_Assigned task:_ Copy, exactly and without additions, every line in the records below from the one holding "TiCr3Al2C2 in P3m1, niobium" through the one holding "BaAuInAs2 in P3m1, neutral", both ends included.

Collected data entries
*** Begin section ***
Calculations on Ga3Cu8Ca3 [C2/m] with DFT (r2SCAN) yield an absorption cross section per unit volume of a small sphere in water from 400 to 700 nm of 23 μm²/μm³ and an absorption cross section per unit volume of a small sphere in water from 700 to 1350 nm of 4.0 μm²/μm³. Calculations on AuPdCa2 [P4/mmm] with DFT (r2SCAN) yield an absorption cross section per unit volume of a small sphere in water from 400 to 700 nm of 39 μm²/μm³ and an absorption cross section per unit volume of a small sphere in water from 700 to 1350 nm of 3.9 μm²/μm³. Calculations on Ga12Pd6Ba [R-3m] with DFT (r2SCAN) yield an absorption cross section per unit volume of a small sphere in water from 400 to 700 nm of 12 μm²/μm³ and an absorption cross section per unit volume of a small sphere in water from 700 to 1350 nm of 3.7 μm²/μm³. With DFT (r2SCAN), we obtain for SnInIr [F-43m] an absorption cross section per unit volume of a small sphere in water from 400 to 700 nm of 23 μm²/μm³ and an absorption cross section per unit volume of a small sphere in water from 700 to 1350 nm of 6.0 μm²/μm³. With DFT (r2SCAN), we obtain for Hf4GeP [P4/mcc] an absorption cross section per unit volume of a small sphere in water from 400 to 700 nm of 14 μm²/μm³ and an absorption cross section per unit volume of a small sphere in water from 700 to 1350 nm of 4.6 μm²/μm³. Calculations on Cu3ScLa2Ge4 [P-4m2] with DFT (r2SCAN) yield an absorption cross section per unit volume of a small sphere in water from 400 to 700 nm of 14 μm²/μm³ and an absorption cross section per unit volume of a small sphere in water from 700 to 1350 nm of 5.3 μm²/μm³. With DFT (r2SCAN), we obtain for AuPd4Sr2As3 [P-4m2] an absorption cross section per unit volume of a small sphere in water from 400 to 700 nm of 27 μm²/μm³ and an absorption cross section per unit volume of a small sphere in water from 700 to 1350 nm of 8.8 μm²/μm³. Calculations on ZnAuTa4C2 [P-6m2] with DFT (r2SCAN) yield an absorption cross section per unit volume of a small sphere in water from 400 to 700 nm of 13 μm²/μm³ and an absorption cross section per unit volume of a small sphere in water from 700 to 1350 nm of 5.0 μm²/μm³. With DFT (r2SCAN), we obtain for Sn3InNi4Sr2 [P-4m2] an absorption cross section per unit volume of a small sphere in water from 400 to 700 nm of 29 μm²/μm³ and an absorption cross section per unit volume of a small sphere in water from 700 to 1350 nm of 6.4 μm²/μm³. With DFT (r2SCAN), we obtain for Al2ZnAg [C2/m] an absorption cross section per unit volume of a small sphere in water from 400 to 700 nm of 8.3 μm²/μm³ and an absorption cross section per unit volume of a small sphere in water from 700 to 1350 nm of 1.8 μm²/μm³. With DFT (r2SCAN), we obtain for VCuSb [I4/mmm] an absorption cross section per unit volume of a small sphere in water from 400 to 700 nm of 12 μm²/μm³ and an absorption cross section per unit volume of a small sphere in water from 700 to 1350 nm of 6.2 μm²/μm³. Calculations on MgScSe2 [P-3m1] with DFT (r2SCAN) yield an absorption cross section per unit volume of a small sphere in water from 400 to 700 nm of 5.8 μm²/μm³ and an absorption cross section per unit volume of a small sphere in water from 700 to 1350 nm of 28 μm²/μm³. With DFT (r2SCAN), we obtain for InCu2Si [P21/m] an absorption cross section per unit volume of a small sphere in water from 400 to 700 nm of 11 μm²/μm³ and an absorption cross section per unit volume of a small sphere in water from 700 to 1350 nm of 3.6 μm²/μm³. With DFT (r2SCAN), we obtain for Au2MnIn [Fm-3m] an absorption cross section per unit volume of a small sphere in water from 400 to 700 nm of 21 μm²/μm³ and an absorption cross section per unit volume of a small sphere in water from 700 to 1350 nm of 3.7 μm²/μm³. Calculations on Ag4MgY3 [P4/mmm] with DFT (r2SCAN) yield an absorption cross section per unit volume of a small sphere in water from 400 to 700 nm of 32 μm²/μm³ and an absorption cross section per unit volume of a small sphere in water from 700 to 1350 nm of 5.9 μm²/μm³. Calculations on Zn16Sc2Si [R3m] with DFT (r2SCAN) yield an absorption cross section per unit volume of a small sphere in water from 400 to 700 nm of 8.2 μm²/μm³ and an absorption cross section per unit volume of a small sphere in water from 700 to 1350 nm of 4.1 μm²/μm³. Calculations on Sn4SbSe3 [I4/mmm] with r2SCAN+rVV10 yield an absorption cross section per unit volume of a small sphere in water from 400 to 700 nm of 9.7 μm²/μm³ and an absorption cross section per unit volume of a small sphere in water from 700 to 1350 nm of 3.1 μm²/μm³. Calculations on Pd6Ca2Sb [C2/m] with DFT (r2SCAN) yield an absorption cross section per unit volume of a small sphere in water from 400 to 700 nm of 22 μm²/μm³ and an absorption cross section per unit volume of a small sphere in water from 700 to 1350 nm of 5.8 μm²/μm³. Calculations on ZnPtHf2 [P4/mmm] with DFT (r2SCAN) yield an absorption cross section per unit volume of a small sphere in water from 400 to 700 nm of 18 μm²/μm³ and an absorption cross section per unit volume of a small sphere in water from 700 to 1350 nm of 5.4 μm²/μm³. Calculations on ZnPt15Mg4 [P4/mmm] with DFT (r2SCAN) yield an absorption cross section per unit volume of a small sphere in water from 400 to 700 nm of 14 μm²/μm³ and an absorption cross section per unit volume of a small sphere in water from 700 to 1350 nm of 3.8 μm²/μm³. With DFT (r2SCAN), we obtain for Sr2Na [I4/mmm] an absorption cross section per unit volume of a small sphere in water from 400 to 700 nm of 97 μm²/μm³ and an absorption cross section per unit volume of a small sphere in water from 700 to 1350 nm of 5.3 μm²/μm³. Calculations on In3TeSe3 [R-3] with r2SCAN+rVV10 yield an absorption cross section per unit volume of a small sphere in water from 400 to 700 nm of 10 μm²/μm³ and an absorption cross section per unit volume of a small sphere in water from 700 to 1350 nm of 8.2 μm²/μm³. Calculations on Sc2MgS3 [P-3m1] with DFT (r2SCAN) yield an absorption cross section per unit volume of a small sphere in water from 400 to 700 nm of 30 μm²/μm³ and an absorption cross section per unit volume of a small sphere in water from 700 to 1350 nm of 14 μm²/μm³. Calculations on CuZrHf [Cmcm] with DFT (r2SCAN) yield an absorption cross section per unit volume of a small sphere in water from 400 to 700 nm of 13 μm²/μm³ and an absorption cross section per unit volume of a small sphere in water from 700 to 1350 nm of 4.8 μm²/μm³. Calculations on Ir3Zn7 [C2/m] with DFT (r2SCAN) yield an absorption cross section per unit volume of a small sphere in water from 400 to 700 nm of 19 μm²/μm³ and an absorption cross section per unit volume of a small sphere in water from 700 to 1350 nm of 5.5 μm²/μm³. Calculations on Ag2BaGeTe4 [I222] with r2SCAN+rVV10 yield an absorption cross section per unit volume of a small sphere in water from 400 to 700 nm of 8.0 μm²/μm³ and an absorption cross section per unit volume of a small sphere in water from 700 to 1350 nm of 0.95 μm²/μm³. Calculations on Sn5TeS4 [C2/m] with r2SCAN+rVV10 yield an absorption cross section per unit volume of a small sphere in water from 400 to 700 nm of 8.8 μm²/μm³ and an absorption cross section per unit volume of a small sphere in water from 700 to 1350 nm of 2.1 μm²/μm³. Calculations on Pt8AuB5 [C2/m] with DFT (r2SCAN) yield an absorption cross section per unit volume of a small sphere in water from 400 to 700 nm of 14 μm²/μm³ and an absorption cross section per unit volume of a small sphere in water from 700 to 1350 nm of 5.3 μm²/μm³. With r2SCAN+rVV10, we obtain for Sb2AsP [Pm] an absorption cross section per unit volume of a small sphere in water from 400 to 700 nm of 7.8 μm²/μm³ and an absorption cross section per unit volume of a small sphere in water from 700 to 1350 nm of 2.5 μm²/μm³. Calculations on CoMn5 [P4/mmm] with DFT (r2SCAN) yield an absorption cross section per unit volume of a small sphere in water from 400 to 700 nm of 14 μm²/μm³ and an absorption cross section per unit volume of a small sphere in water from 700 to 1350 nm of 7.3 μm²/μm³. With DFT (r2SCAN), we obtain for Al16Ir7Mg6 [Fm-3m] an absorption cross section per unit volume of a small sphere in water from 400 to 700 nm of 21 μm²/μm³ and an absorption cross section per unit volume of a small sphere in water from 700 to 1350 nm of 5.4 μm²/μm³. With r2SCAN+rVV10, we obtain for Bi2RhCa2 [C2/m] an absorption cross section per unit volume of a small sphere in water from 400 to 700 nm of 17 μm²/μm³ and an absorption cross section per unit volume of a small sphere in water from 700 to 1350 nm of 9.4 μm²/μm³.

W2MoSi6 in C222, neutral vacant tungsten site, supercell size: 36 atoms, reference: pure elements; GGA-PBE (remark: doubtful: it includes the strain energy of another functional's geometry); formation energy 2.2 eV
Sb2AsPO10 in C2; HSE06@PBE; calculated band gap 3.9 eV
In8P3NAs4 in R3m; GGA-PBE (remark: doubtful: it includes the strain energy of another functional's geometry); formation energy -0.1 eV/atom
D022 titanium trialuminide, germanium substitutional on aluminum (site 2 of 2), 1 in every 27 substituted; PET-OMat-S (machine-learned potential); substitution energy 0.1 eV
Ga2NP in P3m1, oxygen substitutional on nitrogen (site 1 of 2), 1 in every 8 substituted; r²SCAN; lattice constant a 3.552 Å; lattice constant c 11.55 Å; mean distance from the doped site to its 4 nearest neighbours 2.153 Å; change in volume per atom 1.179 %
(110)-oriented β-mercury(II) sulfide surface in F-43m, d_slab = 8.3 Å; r²SCAN; ionization energy 5.8 eV; vs observed: HgS (phase not stated): ionisation energy = 5.9 eV (photoelectric threshold)
Ti5Ge3 in P63/mcm, neutral interstitial hydrogen, 32 atoms/cell; GGA-PBEsol; density of states within about 0.4 eV of the Fermi level 0.815 states/eV per atom
HfZrTi2N4 in I4/mmm, lead substitutional on hafnium, 1 in every 4 substituted; PET-MAD-S 1.6 (machine-learned potential); substitution energy 8.1 eV
(11-20)-oriented wurtzite indium mononitride surface in P63mc, d_slab = 7.1 Å; GGA-PBE; ionization energy 5.4 eV
MgTaNbO6 in P-421m; GGA-PBEsol; hole mass (harmonic mean over directions) 1.973 m_e
Zn6SSe4Te in P3m1, neutral vacant selenium site (site 3 of 4), 36 atoms/cell; PBE+D3(BJ) (remark: doubtful); calculated widest gap near the Fermi level 0.668 eV
ordered PbS0.5Se0.5 in R-3m, bismuth substitutional on lead, biaxially strained by +1.5% in the (0001) plane ({111} in cubic notation), substituted fraction 1/14; GGA-PBE (remark: doubtful: it includes the strain energy of another functional's geometry); substitution energy 0.5 eV
ordered PbTe0.5S0.5 in P4/mmm; GGA-PBE; volume 32 Å³/atom
Ga4SbP3 in P-43m; GGA-PBEsol; bulk modulus 73 GPa
InFe3O4Cl4, sheet; HSE03 (remark: not the ground state); largest spin moment on one atom 3.991 μB
TiCr3Al2C2 in P3m1, niobium substitutional on chromium (site 3 of 3), dopant: Nb, 16.7%; AM05; density of states within about 0.4 eV of the Fermi level 0.680 states/eV per atom
Ti3VO8 in Pm, chlorine substitutional on oxygen (site 3 of 8), 1 in every 16 substituted; PBE+U; net spin moment of the cell 3 μB; largest spin moment on one atom 1.798 μB
ordered Ge0.125Si0.875 in P-43m, gallium substitutional on germanium, dopant: Ga, 12.5%; GGA-PBE; calculated widest gap near the Fermi level 0.384 eV; calculated gap between filled and empty levels 0.000 eV
ordered Hf0.5Ti0.5Si in Pmc21; r²SCAN+D3(BJ)-ATM+SOC (remark: doubtful: it includes the strain energy of another functional's geometry); formation energy -0.8 eV/atom
(010)-oriented TiTaAl4 surface in Amm2, d_slab = 9.7 Å; PET-OMat-S (machine-learned potential); surface energy 1.7 J/m2
Mg4ZnCdO6 in Pm; vdW-DF; mean electron effective mass 0.27 m_e
BaAuInAs2 in P3m1, neutral Ba vacancy, 30-atom cell, from the pure elements; PBE+D3(BJ) (remark: doubtful: it includes the strain energy of another functional's geometry); formation energy 3.5 eV
ordered InSe0.5S0.5 in R3m, nanosheet, 2L; HSE06@PBE; calculated band gap 1.9 eV
magnesium dioxide in R-3m; r²SCAN; calculated smallest direct gap 3.089 eV; vs observed: MgO2 (Pa-3): optical gap = 4.41 eV (nanostructure, UV-Vis absorption)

BiCrO3 in R32
functional: PET-OMat-S (machine-learned potential)
lowest zone-center optical phonon frequency (negative if imaginary): 106.0 cm-1

CoNi2Ge6 in I4/mmm, -1% biaxial strain in the (001) plane
functional: DFT (PBEsol)
density of electronic states g(E) within roughly 0.2 eV on either side of the Fermi level: 0.382 states/eV per atom
E_strained − E_unstrained: 1.531 meV/atom
average in-plane normal stress (+ tensile, − compressive): -1.603 GPa

NaCrSe2 in C2/m
functional: DFT (PBE)
remark: not the ground state
computed Eg: 0.68 eV

ZrCu in Pm-3m
functional: DFT (PBE)
remark: doubtful
density of electronic states g(E) within roughly 0.2 eV on either side of the Fermi level: 1.208 states/eV per atom
largest local magnetic moment (spin contribution): 0.209 μ_B

Pb2YInSe5 in Cmc21
functional: DFT-LDA
orientationally averaged effective hole mass (harmonic average): 0.386 m_e

Hg2GaAlO4 in P-3m1
functional: MACE-MPA-0 (machine-learned potential)
elastic stiffness coefficient c44: 13.24 GPa

HfTi3AlN3 in P-3m1, +2.4% uniaxial strain along [0001]
functional: DFT-LDA
E_strained − E_unstrained: 6.321 meV/atom
uniaxial tensile stress (negative in compression): 7.377 GPa

Ga2SbCl in R-3m
functional: PET-OMat-S (machine-learned potential)
remark: without LO-TO splitting
ω_max(Γ): 141 cm-1

KLaNBr in R3m, +0.8% biaxial strain in the (11-20) plane
functional: DFT (PBEsol)
length of lattice vector a: 3.910 Å
c-axis lattice parameter: 22.73 Å
ρ: 4.533 g cm⁻³
average distance from each atom to its closest neighbor: 2.768 Å
d_min(La–first shell): 2.397 Å
maximum distance from La to its first-shell neighbors: 2.410 Å

cubic Ag2O in Pn-3m, +1.5% uniaxial strain along [110]
functional: PET-MAD-S 1.6 (machine-learned potential)
remark: without LO-TO splitting
ω_max(Γ): 548 cm-1
measured: unstrained Ag2O (Pn-3m): highest zone-centre phonon = 540 cm⁻¹ (powder, 300 K, far-infrared absorption)

ordered W0.5Mo0.5Se2, freestanding sheet, +2% biaxial strain in its plane
functional: GFN1-xTB (tight binding)
remark: doubtful
orientationally averaged effective hole mass (harmonic average): 0.939 m_e

ScGe2SbTe5 in P3m1, +3% biaxial strain in the (0001) plane, other dimensions held
functional: rev-vdW-DF2
average distance from each atom to its closest neighbor: 2.977 Å
d_min(Te–first shell): 2.915 Å
maximum distance from Te to its first-shell neighbors: 3.293 Å

TaWMo2Se8 in Cm, +0.75% uniaxial strain along [010]
functional: r²SCAN+rVV10
remark: doubtful
density of electronic states g(E) within roughly 0.4 eV on either side of the Fermi level: 0.249 states/eV per atom

ordered Hf0.5Zr0.5O2 in P21/m, +1% uniaxial strain along [100]
functional: PET-OMat-S (machine-learned potential)
atomic volume: 11.5 Å^3/atom

ordered PbS0.75Se0.25 in Cmmm
functional: HSE06 hybrid DFT
computed minimum direct band gap: 0.936 eV

Mg3CdZn4O8 in Pm, +2% uniaxial strain along [001]
functional: SevenNet-l3i5 (machine-learned potential)
E_strained − E_unstrained: 2.265 meV/atom
uniaxial tensile stress (negative in compression): 2.849 GPa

First-principles data

Crystal & Space group & Method & Formation energy from the elements [eV atom⁻¹] \\
\hline
SrTaRh2 & P4/mmm & r2SCAN & -0.39 \\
*** End section ***
_Problem solution:_
TiCr3Al2C2 in P3m1, niobium substitutional on chromium (site 3 of 3), dopant: Nb, 16.7%; AM05; density of states within about 0.4 eV of the Fermi level 0.680 states/eV per atom
Ti3VO8 in Pm, chlorine substitutional on oxygen (site 3 of 8), 1 in every 16 substituted; PBE+U; net spin moment of the cell 3 μB; largest spin moment on one atom 1.798 μB
ordered Ge0.125Si0.875 in P-43m, gallium substitutional on germanium, dopant: Ga, 12.5%; GGA-PBE; calculated widest gap near the Fermi level 0.384 eV; calculated gap between filled and empty levels 0.000 eV
ordered Hf0.5Ti0.5Si in Pmc21; r²SCAN+D3(BJ)-ATM+SOC (remark: doubtful: it includes the strain energy of another functional's geometry); formation energy -0.8 eV/atom
(010)-oriented TiTaAl4 surface in Amm2, d_slab = 9.7 Å; PET-OMat-S (machine-learned potential); surface energy 1.7 J/m2
Mg4ZnCdO6 in Pm; vdW-DF; mean electron effective mass 0.27 m_e
BaAuInAs2 in P3m1, neutral Ba vacancy, 30-atom cell, from the pure elements; PBE+D3(BJ) (remark: doubtful: it includes the strain energy of another functional's geometry); formation energy 3.5 eV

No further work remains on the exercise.